# Assignment
When you write the records again, keep every line exactly as it was.
┄┄┄┄┄┄┄┄┄┄┄┄┄┄┄┄┄┄┄┄
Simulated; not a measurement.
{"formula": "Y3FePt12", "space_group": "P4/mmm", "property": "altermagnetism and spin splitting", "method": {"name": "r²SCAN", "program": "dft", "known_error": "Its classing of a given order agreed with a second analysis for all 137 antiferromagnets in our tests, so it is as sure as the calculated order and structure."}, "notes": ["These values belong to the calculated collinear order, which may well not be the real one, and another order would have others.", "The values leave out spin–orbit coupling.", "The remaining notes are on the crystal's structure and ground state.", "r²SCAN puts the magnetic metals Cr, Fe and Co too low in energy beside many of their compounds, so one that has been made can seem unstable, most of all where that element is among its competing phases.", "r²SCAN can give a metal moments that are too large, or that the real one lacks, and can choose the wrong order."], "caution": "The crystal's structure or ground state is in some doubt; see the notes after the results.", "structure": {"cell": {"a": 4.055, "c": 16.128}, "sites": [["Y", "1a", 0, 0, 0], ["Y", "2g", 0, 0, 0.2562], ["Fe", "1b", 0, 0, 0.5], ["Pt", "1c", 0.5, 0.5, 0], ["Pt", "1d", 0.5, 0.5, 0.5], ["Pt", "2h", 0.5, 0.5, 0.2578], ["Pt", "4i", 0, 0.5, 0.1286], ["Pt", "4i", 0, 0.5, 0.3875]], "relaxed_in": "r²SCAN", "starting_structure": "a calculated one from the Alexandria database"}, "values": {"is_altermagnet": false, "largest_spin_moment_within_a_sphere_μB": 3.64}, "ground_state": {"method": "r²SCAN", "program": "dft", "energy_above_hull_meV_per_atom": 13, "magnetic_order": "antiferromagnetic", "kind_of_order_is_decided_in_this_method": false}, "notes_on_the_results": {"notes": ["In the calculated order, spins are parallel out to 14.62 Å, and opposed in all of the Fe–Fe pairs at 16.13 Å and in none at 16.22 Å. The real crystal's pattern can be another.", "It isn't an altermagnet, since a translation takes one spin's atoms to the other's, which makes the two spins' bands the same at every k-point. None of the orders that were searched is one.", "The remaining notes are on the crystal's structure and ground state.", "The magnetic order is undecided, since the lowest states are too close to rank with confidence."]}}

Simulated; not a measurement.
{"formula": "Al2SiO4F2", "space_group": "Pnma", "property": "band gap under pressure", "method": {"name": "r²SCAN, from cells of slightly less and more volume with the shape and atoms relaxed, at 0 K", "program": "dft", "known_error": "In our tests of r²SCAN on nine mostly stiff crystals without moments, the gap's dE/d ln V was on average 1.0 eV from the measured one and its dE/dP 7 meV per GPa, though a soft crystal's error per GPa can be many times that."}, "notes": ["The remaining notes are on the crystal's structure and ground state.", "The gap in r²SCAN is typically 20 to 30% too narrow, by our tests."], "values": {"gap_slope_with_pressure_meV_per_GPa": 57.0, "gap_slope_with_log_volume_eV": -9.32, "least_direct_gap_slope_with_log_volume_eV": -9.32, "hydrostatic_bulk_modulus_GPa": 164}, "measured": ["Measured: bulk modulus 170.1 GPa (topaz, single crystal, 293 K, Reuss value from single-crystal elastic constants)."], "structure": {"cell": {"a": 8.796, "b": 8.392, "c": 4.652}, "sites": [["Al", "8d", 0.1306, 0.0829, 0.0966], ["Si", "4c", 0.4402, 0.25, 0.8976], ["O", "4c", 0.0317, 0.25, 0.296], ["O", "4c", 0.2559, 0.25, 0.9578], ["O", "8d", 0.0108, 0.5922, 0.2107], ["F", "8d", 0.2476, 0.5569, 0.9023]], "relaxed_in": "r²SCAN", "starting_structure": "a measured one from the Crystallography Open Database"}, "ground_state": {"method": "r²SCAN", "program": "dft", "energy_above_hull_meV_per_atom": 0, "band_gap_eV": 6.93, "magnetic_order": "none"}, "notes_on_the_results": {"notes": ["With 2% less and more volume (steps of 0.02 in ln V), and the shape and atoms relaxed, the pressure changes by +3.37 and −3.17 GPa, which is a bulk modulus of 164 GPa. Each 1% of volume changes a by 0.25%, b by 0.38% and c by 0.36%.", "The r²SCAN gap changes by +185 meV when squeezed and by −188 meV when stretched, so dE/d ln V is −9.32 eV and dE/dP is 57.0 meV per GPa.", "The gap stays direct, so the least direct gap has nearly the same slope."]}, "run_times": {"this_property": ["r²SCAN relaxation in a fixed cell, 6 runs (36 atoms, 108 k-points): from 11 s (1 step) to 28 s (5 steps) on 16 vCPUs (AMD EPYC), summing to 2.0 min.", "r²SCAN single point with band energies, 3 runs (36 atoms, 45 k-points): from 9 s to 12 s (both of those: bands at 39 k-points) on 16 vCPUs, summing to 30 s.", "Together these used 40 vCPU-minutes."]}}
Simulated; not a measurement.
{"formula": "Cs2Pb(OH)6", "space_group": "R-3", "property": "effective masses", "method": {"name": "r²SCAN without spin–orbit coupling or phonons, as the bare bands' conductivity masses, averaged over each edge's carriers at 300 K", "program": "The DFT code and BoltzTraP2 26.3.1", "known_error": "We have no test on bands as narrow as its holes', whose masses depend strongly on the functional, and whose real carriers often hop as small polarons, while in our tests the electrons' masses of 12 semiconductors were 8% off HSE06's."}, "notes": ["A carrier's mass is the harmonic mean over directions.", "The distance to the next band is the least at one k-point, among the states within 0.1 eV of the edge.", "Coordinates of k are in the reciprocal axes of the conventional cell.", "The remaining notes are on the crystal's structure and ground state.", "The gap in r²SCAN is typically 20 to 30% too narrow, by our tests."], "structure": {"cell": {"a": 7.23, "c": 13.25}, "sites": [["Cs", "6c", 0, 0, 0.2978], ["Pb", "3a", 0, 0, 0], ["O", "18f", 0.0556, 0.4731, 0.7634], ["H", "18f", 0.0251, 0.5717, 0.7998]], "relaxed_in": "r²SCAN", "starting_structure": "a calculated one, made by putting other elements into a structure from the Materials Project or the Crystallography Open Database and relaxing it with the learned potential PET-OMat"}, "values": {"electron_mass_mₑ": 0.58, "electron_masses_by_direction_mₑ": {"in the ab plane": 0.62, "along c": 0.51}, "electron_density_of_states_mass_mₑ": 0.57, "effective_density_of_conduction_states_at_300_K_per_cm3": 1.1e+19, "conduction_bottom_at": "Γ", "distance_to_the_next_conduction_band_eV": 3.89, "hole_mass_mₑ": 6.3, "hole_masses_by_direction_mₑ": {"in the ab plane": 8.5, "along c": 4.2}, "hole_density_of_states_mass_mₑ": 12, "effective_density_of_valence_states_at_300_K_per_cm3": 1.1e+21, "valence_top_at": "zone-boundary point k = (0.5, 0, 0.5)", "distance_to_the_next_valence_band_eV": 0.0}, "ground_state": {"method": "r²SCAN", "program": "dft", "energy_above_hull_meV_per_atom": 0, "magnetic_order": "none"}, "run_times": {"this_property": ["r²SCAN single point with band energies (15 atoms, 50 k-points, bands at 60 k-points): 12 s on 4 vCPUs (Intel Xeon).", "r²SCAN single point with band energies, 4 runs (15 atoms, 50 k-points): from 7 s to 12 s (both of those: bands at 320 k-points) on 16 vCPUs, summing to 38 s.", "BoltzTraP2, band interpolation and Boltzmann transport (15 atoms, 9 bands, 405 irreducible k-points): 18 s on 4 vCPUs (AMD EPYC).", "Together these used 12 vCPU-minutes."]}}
┄┄┄┄┄┄┄┄┄┄┄┄┄┄┄┄┄┄┄┄
# The completed task
Simulated; not a measurement.
{"formula": "Y3FePt12", "space_group": "P4/mmm", "property": "altermagnetism and spin splitting", "method": {"name": "r²SCAN", "program": "dft", "known_error": "Its classing of a given order agreed with a second analysis for all 137 antiferromagnets in our tests, so it is as sure as the calculated order and structure."}, "notes": ["These values belong to the calculated collinear order, which may well not be the real one, and another order would have others.", "The values leave out spin–orbit coupling.", "The remaining notes are on the crystal's structure and ground state.", "r²SCAN puts the magnetic metals Cr, Fe and Co too low in energy beside many of their compounds, so one that has been made can seem unstable, most of all where that element is among its competing phases.", "r²SCAN can give a metal moments that are too large, or that the real one lacks, and can choose the wrong order."], "caution": "The crystal's structure or ground state is in some doubt; see the notes after the results.", "structure": {"cell": {"a": 4.055, "c": 16.128}, "sites": [["Y", "1a", 0, 0, 0], ["Y", "2g", 0, 0, 0.2562], ["Fe", "1b", 0, 0, 0.5], ["Pt", "1c", 0.5, 0.5, 0], ["Pt", "1d", 0.5, 0.5, 0.5], ["Pt", "2h", 0.5, 0.5, 0.2578], ["Pt", "4i", 0, 0.5, 0.1286], ["Pt", "4i", 0, 0.5, 0.3875]], "relaxed_in": "r²SCAN", "starting_structure": "a calculated one from the Alexandria database"}, "values": {"is_altermagnet": false, "largest_spin_moment_within_a_sphere_μB": 3.64}, "ground_state": {"method": "r²SCAN", "program": "dft", "energy_above_hull_meV_per_atom": 13, "magnetic_order": "antiferromagnetic", "kind_of_order_is_decided_in_this_method": false}, "notes_on_the_results": {"notes": ["In the calculated order, spins are parallel out to 14.62 Å, and opposed in all of the Fe–Fe pairs at 16.13 Å and in none at 16.22 Å. The real crystal's pattern can be another.", "It isn't an altermagnet, since a translation takes one spin's atoms to the other's, which makes the two spins' bands the same at every k-point. None of the orders that were searched is one.", "The remaining notes are on the crystal's structure and ground state.", "The magnetic order is undecided, since the lowest states are too close to rank with confidence."]}}

Simulated; not a measurement.
{"formula": "Al2SiO4F2", "space_group": "Pnma", "property": "band gap under pressure", "method": {"name": "r²SCAN, from cells of slightly less and more volume with the shape and atoms relaxed, at 0 K", "program": "dft", "known_error": "In our tests of r²SCAN on nine mostly stiff crystals without moments, the gap's dE/d ln V was on average 1.0 eV from the measured one and its dE/dP 7 meV per GPa, though a soft crystal's error per GPa can be many times that."}, "notes": ["The remaining notes are on the crystal's structure and ground state.", "The gap in r²SCAN is typically 20 to 30% too narrow, by our tests."], "values": {"gap_slope_with_pressure_meV_per_GPa": 57.0, "gap_slope_with_log_volume_eV": -9.32, "least_direct_gap_slope_with_log_volume_eV": -9.32, "hydrostatic_bulk_modulus_GPa": 164}, "measured": ["Measured: bulk modulus 170.1 GPa (topaz, single crystal, 293 K, Reuss value from single-crystal elastic constants)."], "structure": {"cell": {"a": 8.796, "b": 8.392, "c": 4.652}, "sites": [["Al", "8d", 0.1306, 0.0829, 0.0966], ["Si", "4c", 0.4402, 0.25, 0.8976], ["O", "4c", 0.0317, 0.25, 0.296], ["O", "4c", 0.2559, 0.25, 0.9578], ["O", "8d", 0.0108, 0.5922, 0.2107], ["F", "8d", 0.2476, 0.5569, 0.9023]], "relaxed_in": "r²SCAN", "starting_structure": "a measured one from the Crystallography Open Database"}, "ground_state": {"method": "r²SCAN", "program": "dft", "energy_above_hull_meV_per_atom": 0, "band_gap_eV": 6.93, "magnetic_order": "none"}, "notes_on_the_results": {"notes": ["With 2% less and more volume (steps of 0.02 in ln V), and the shape and atoms relaxed, the pressure changes by +3.37 and −3.17 GPa, which is a bulk modulus of 164 GPa. Each 1% of volume changes a by 0.25%, b by 0.38% and c by 0.36%.", "The r²SCAN gap changes by +185 meV when squeezed and by −188 meV when stretched, so dE/d ln V is −9.32 eV and dE/dP is 57.0 meV per GPa.", "The gap stays direct, so the least direct gap has nearly the same slope."]}, "run_times": {"this_property": ["r²SCAN relaxation in a fixed cell, 6 runs (36 atoms, 108 k-points): from 11 s (1 step) to 28 s (5 steps) on 16 vCPUs (AMD EPYC), summing to 2.0 min.", "r²SCAN single point with band energies, 3 runs (36 atoms, 45 k-points): from 9 s to 12 s (both of those: bands at 39 k-points) on 16 vCPUs, summing to 30 s.", "Together these used 40 vCPU-minutes."]}}
Simulated; not a measurement.
{"formula": "Cs2Pb(OH)6", "space_group": "R-3", "property": "effective masses", "method": {"name": "r²SCAN without spin–orbit coupling or phonons, as the bare bands' conductivity masses, averaged over each edge's carriers at 300 K", "program": "The DFT code and BoltzTraP2 26.3.1", "known_error": "We have no test on bands as narrow as its holes', whose masses depend strongly on the functional, and whose real carriers often hop as small polarons, while in our tests the electrons' masses of 12 semiconductors were 8% off HSE06's."}, "notes": ["A carrier's mass is the harmonic mean over directions.", "The distance to the next band is the least at one k-point, among the states within 0.1 eV of the edge.", "Coordinates of k are in the reciprocal axes of the conventional cell.", "The remaining notes are on the crystal's structure and ground state.", "The gap in r²SCAN is typically 20 to 30% too narrow, by our tests."], "structure": {"cell": {"a": 7.23, "c": 13.25}, "sites": [["Cs", "6c", 0, 0, 0.2978], ["Pb", "3a", 0, 0, 0], ["O", "18f", 0.0556, 0.4731, 0.7634], ["H", "18f", 0.0251, 0.5717, 0.7998]], "relaxed_in": "r²SCAN", "starting_structure": "a calculated one, made by putting other elements into a structure from the Materials Project or the Crystallography Open Database and relaxing it with the learned potential PET-OMat"}, "values": {"electron_mass_mₑ": 0.58, "electron_masses_by_direction_mₑ": {"in the ab plane": 0.62, "along c": 0.51}, "electron_density_of_states_mass_mₑ": 0.57, "effective_density_of_conduction_states_at_300_K_per_cm3": 1.1e+19, "conduction_bottom_at": "Γ", "distance_to_the_next_conduction_band_eV": 3.89, "hole_mass_mₑ": 6.3, "hole_masses_by_direction_mₑ": {"in the ab plane": 8.5, "along c": 4.2}, "hole_density_of_states_mass_mₑ": 12, "effective_density_of_valence_states_at_300_K_per_cm3": 1.1e+21, "valence_top_at": "zone-boundary point k = (0.5, 0, 0.5)", "distance_to_the_next_valence_band_eV": 0.0}, "ground_state": {"method": "r²SCAN", "program": "dft", "energy_above_hull_meV_per_atom": 0, "magnetic_order": "none"}, "run_times": {"this_property": ["r²SCAN single point with band energies (15 atoms, 50 k-points, bands at 60 k-points): 12 s on 4 vCPUs (Intel Xeon).", "r²SCAN single point with band energies, 4 runs (15 atoms, 50 k-points): from 7 s to 12 s (both of those: bands at 320 k-points) on 16 vCPUs, summing to 38 s.", "BoltzTraP2, band interpolation and Boltzmann transport (15 atoms, 9 bands, 405 irreducible k-points): 18 s on 4 vCPUs (AMD EPYC).", "Together these used 12 vCPU-minutes."]}}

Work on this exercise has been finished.